In the second part of the dissertation, 18 different syntactic structures are identified, corresponding to four major syntactic classes: adjective phrases, nominal phrases, non- copular verb clauses, and reduced-form clauses. Five structures (Structure I-V) characterize predicative adjective phrases, which signal assessment meaning in 1,925 utterances (42% of the dataset). Five structures (VI-X) characterize nominal phrases, which signal assessment meaning in 481 utterances (11%). Non-copular verb utterances and reduced-form utterances are used to convey assessments in 496 utterances and 75 utterances respectively (11% and 2%); they are generalized into five structures (XI-XV) and three structures (XVI-XVIII). No structures can be generalized for other categories, including interjections, prepositional phrases, adverb phrases, wh-interrogatives and imperatives.
In the third part of the dissertation, these structures are applied to the tagged conversations in the corpus to analyze the relationships between forms and functions. Utterances in the same form can be associated with a range of communicative functions, and moreover, the more frequent the form is, the more function it can serve. Of the 18 structures, Structure II-a (3,299 instances) is the most frequent structure and also serves the largest number of communicative functions (28 different functions).
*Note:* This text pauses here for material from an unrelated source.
Values estimated by a neural network for real and hypothetical materials.

ML-HSE06+SOC run on AlAs0.375P0.625/Al0.1875Ga0.8125As0.75P0.25 on GaSb(001) (remark: this method failed a lab check) finished: valence-band offset (first layer minus the second layer) = -0.5 eV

By contrast, Structures VIII, X, XIV, XV and XVIII have a small number of utterances each, which are used to convey three or less than three functions. Regarding the proportions of assessments, utterances in Structures XV and X-B are consistently used for assessments and never serve other functions. Moreover, assessments are also robustly represented in Structures III and VIII, accounting for 95% and 93% of utterances, respectively. It is concluded that these four structures can be treated as indicators of assessments in interaction since they are greatly associated with this function in the corpus.
Finally, the distinction between assessments and other functions is investigated along three parameters, including particular expressions, position in a turn, and immediately preceding contexts. Fisher's exact test is employed to test for statistical significance. Results show that yes-no interrogatives (i.e. Structures IV, IX) and reduced-form utterances (i.e. Structures XVI, XVII and XVIII) cannot be used to characterize assessments, since utterances in these structures either prefer to serve non-assessment functions, or do not show preference to any function (noted as “functionally ambingus cases”). For other structures, sets of expressions have been achieved, which have greater likelihood to occur in assessments than non-assessment functions. Moreover, assessment utterances are found to show preference to turn-inial position (“Utt1” or “Utt2”); they are more likely to respond to statement-non-opinion (“sd”) in the preceding context. The empirical evidence presented in this study strengthens our ability to automatically predicate assessments based on their lexical and syntactic features.